Posted June 04, 2014 in Community Featured, Perry
Duane and Connie Cleek started the renovation on their house by making the front porch open again. They then tore off the old yellow siding and repainted the house. Their dog, Peanut, is pictured with them.

Duane and Connie Cleek started the renovation on their house by making the front porch open again. They then tore off the old yellow siding and repainted the house. Their dog, Peanut, is pictured with them.

Duane and Connie Cleek of Perry were a bit taken aback by the dingy yellow siding on the house they visited on First Avenue when they were house hunting a couple of years ago.

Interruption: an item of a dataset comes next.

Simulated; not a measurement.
{"formula": "K3InBr4", "space_group": "I4/mmm", "property": "relaxed structure and formation energy", "method": {"name": "r²SCAN+rVV10", "program": "dft"}, "notes": ["A learned potential took the relaxation's first steps, and DFT finished it. No distortion of lower symmetry was looked for, except any that an order of spins or orbitals brings, so the crystal may be unstable against one.", "The hull is built from a list of measured and predicted phases of these elements, in the same method. Most of those were relaxed by a learned potential and then loosely by DFT, which in a few left the potential's cell as it was.", "A label such as K1 counts that element's sites, in the structure's order.", "The formation energy is relative to bcc K, fcc In and solid Br₂.", "Our list of phases has no other structure of this formula, so none was compared.", "The gap of a halide in r²SCAN+rVV10 is typically 25 to 35% too narrow, by our tests."], "structure": {"cell": {"a": 6.537, "c": 13.107}, "sites": [["K", "2a", 0, 0, 0], ["K", "4d", 0, 0.5, 0.25], ["In", "2b", 0, 0, 0.5], ["Br", "4c", 0, 0.5, 0], ["Br", "4e", 0, 0, 0.248]], "relaxed_in": "r²SCAN+rVV10", "before_relaxation": {"source": "a calculated one from the Alexandria database", "space_group": "I4/mmm", "cell": {"a": 6.682, "c": 13.392}, "sites": [["K", "2a", 0, 0, 0], ["K", "4d", 0, 0.5, 0.25], ["In", "2b", 0, 0, 0.5], ["Br", "4c", 0, 0.5, 0], ["Br", "4e", 0, 0, 0.2495]]}}, "values": {"formation_energy_eV_per_atom": -1.653, "energy_above_hull_meV_per_atom": 17, "cohesive_energy_eV_per_atom": 3.07, "band_gap_eV": 2.56, "gap_is_direct": false, "least_direct_gap_eV": 2.57, "density_g_per_cm3": 3.27, "volume_Å3_per_atom": 35.01, "magnetic_order": "none", "dimensions_of_bonding": 3, "is_polar": false, "nearest_neighbours_Å": {"K–Br": 3.25, "In–Br": 3.27}, "neighbours": {"K1": "6 Br (2 at 3.25 and 4 at 3.27 Å) [KBr₆ octahedron]", "K2": "6 Br (4 at 3.27 and 2 at 3.28 Å) [KBr₆ octahedron]", "In": "6 Br (4 at 3.27 and 2 at 3.30 Å) [InBr₆ octahedron]", "Br1": "4 K (2 at 3.27 and 2 at 3.28 Å) and 2 In at 3.27 Å", "Br2": "5 K (1 at 3.25 and 4 at 3.27 Å) and 1 In at 3.30 Å"}, "lowest_mixture_of_other_formulas": [{"formula": "KBr", "space_group": "Fm-3m", "share_of_atoms": 0.75, "formation_energy_eV_per_atom": -1.979, "structure_is_from": "the Materials Project"}, {"formula": "InBr", "space_group": "Cmcm", "share_of_atoms": 0.25, "formation_energy_eV_per_atom": -0.741, "structure_is_from": "the Materials Project"}], "energy_above_that_mixture_meV_per_atom": 17}, "notes_on_the_results": {"notes": ["Through its 6 Br, In shares corners with 4 In (In–Br–In 180°). That count leaves out K.", "The relaxed crystal is itself among the listed phases, one from Alexandria.", "No moments survive from a start with parallel spins.", "The band gap is indirect, from the zone-boundary point k = (0.5, 0.5, 0.5) to the zone-boundary point k = (0.5, 0.5, 0). At their nearest, the two edges' k-points lie 0.24 Å⁻¹ apart. The least direct gap lies at the zone-boundary point k = (0.5, 0.5, 0). Here k is in the reciprocal axes of the conventional cell."], "on_the_method": {"known_error": "On compounds with a large volume per atom in our tests, it missed measured formation enthalpies by 0.06 eV per atom and volumes by 1.7% on average. Its competing phases and elements may have used any of our builds. Put on one zero, their energies agreed within 0.13 meV per atom in nine of ten, but about one magnetic run in fifty ended in another state."}}, "run_times": {"relaxation_and_ground_state": ["The learned potential PET-MAD, first guess at the structure, which DFT may not use (8 atoms): 12 s on 4 vCPUs (AMD EPYC).", "r²SCAN+rVV10 single point (8 atoms, 32 k-points, spin-polarised): 8 s on 4 vCPUs (Intel Xeon).", "r²SCAN+rVV10 relaxation (8 atoms, 32 k-points, 5 steps): 9 s on 4 vCPUs (Intel Xeon).", "r²SCAN+rVV10 relaxation (8 atoms, 147 k-points, 4 steps): 9 s on 16 vCPUs (Intel Xeon).", "r²SCAN+rVV10 single point with band energies, 2 runs (8 atoms, 32 k-points): 10 s (bands at 18 k-points) and 17 s (bands at 41 k-points) on 4 vCPUs (Intel Xeon).", "Together these used 6.1 vCPU-minutes."]}}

Despite the outward appearance of a very tired-looking house at 1726 First St., the foundation was strong, the structure was sound, and Duane and Connie liked the interior. And, a number of years before, they had lived in a house that was built almost identically to the one they were looking at.

Built in 1916, the house on First Street is considered a “Sears Robuck” house because the materials and the plans to build the mission/prairie-style house were purchased through the Sears catalog. Strong, solid wooden beams decorate and reinforce the ceilings in the dining room and living room. What appears to be the original ceiling lights are still in the dining room.

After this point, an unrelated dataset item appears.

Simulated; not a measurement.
{"material": "P-3m1 HfSe₂(0001) on R-3m RbNdS₂(10-14)", "family": "junctions of semiconductors and insulators", "design": {"substrate": "RbNdS2", "film": "HfSe2", "fit": 1}, "method": "One abrupt interface between two stoichiometric slabs in vacuum, at 0 K, with the film strained to the substrate. Indices are on the axes of each space group's standard setting. Each crystal was relaxed beforehand in r²SCAN+rVV10 in VASP. The learned potential PET-MAD ranked its faces and endings, and with D3 chose the arrangement, and but for magnetic metals and some other magnets set the film's thinning and inner displacements and each slab's far face, which DFT holds as they are. r²SCAN+rVV10 in our DFT code (PAW, 480 eV, dipole correction) relaxed up to 6 Å on each side of the interface, and the same atoms of each slab alone, for up to three pairs of endings. The values are those of the pair with the highest work of separation less the cost of its two cuts, which is the potential's less what the bare slabs gain in DFT. Band edges are those of the unstrained bulk crystals in HSE06, plus any spin–orbit shift from r²SCAN in VASP, lined up by the atoms' potentials in each slab's middle, and followed to the interface along any field there.", "check_against_measurements": {"summary": "The valence offsets were compared with published measurements on 103 pairs, whatever face was measured, and the conduction offsets on 40, many of them derived from measured gaps. They were 0.91 and 0.93 eV off (root mean square). Half of the valence offsets were within 0.38 eV, but 19 missed by over 1 eV, and the worst by 3.9 eV. Sorted afterwards, those with a face that is said to be made neutral by a partly filled plane, or with a warning of a field, did no better than predicting no change, and those with a gap of over 6 eV were about 1.2 eV off. The work and the dipole are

However, Duane and Connie had some reservations. There wasn’t much parking space, and the garage was particularly small. The yellow siding had its drawbacks as well. Before the couple bought the house, Duane, who owns his own painting business, pulled back some of the siding to see what was underneath.

“I knew we couldn’t paint over the siding. The paint wouldn’t stick well, but I was concerned about what the siding was covering up,” he says.

He was pleasantly surprised. The original wood siding, though aged with some damage from the siding being put on, was still in decent shape. Only two coats of paint had been applied to the house since it was built.

The price was right, so the couple decided to move forward. They lived in the house for a year before they began removing the siding.

“We had to get rid of a lot of the ugly before it could start looking better,” Duane explains.

At first, removing the yellow siding made the house look even worse. The original wooden siding was weathered and had a dull, dusty, dirty look.

Neighbors didn’t have much to say about what they were doing to the house. Duane figures that was because it was looking so bad.

However, as he began painting the house in two-tone colors of silver-gray and a darker gray with white as a trim color, neighbors and passersby began to stop and talk to him about the house. They liked the look and the idea that the house was looking so much better.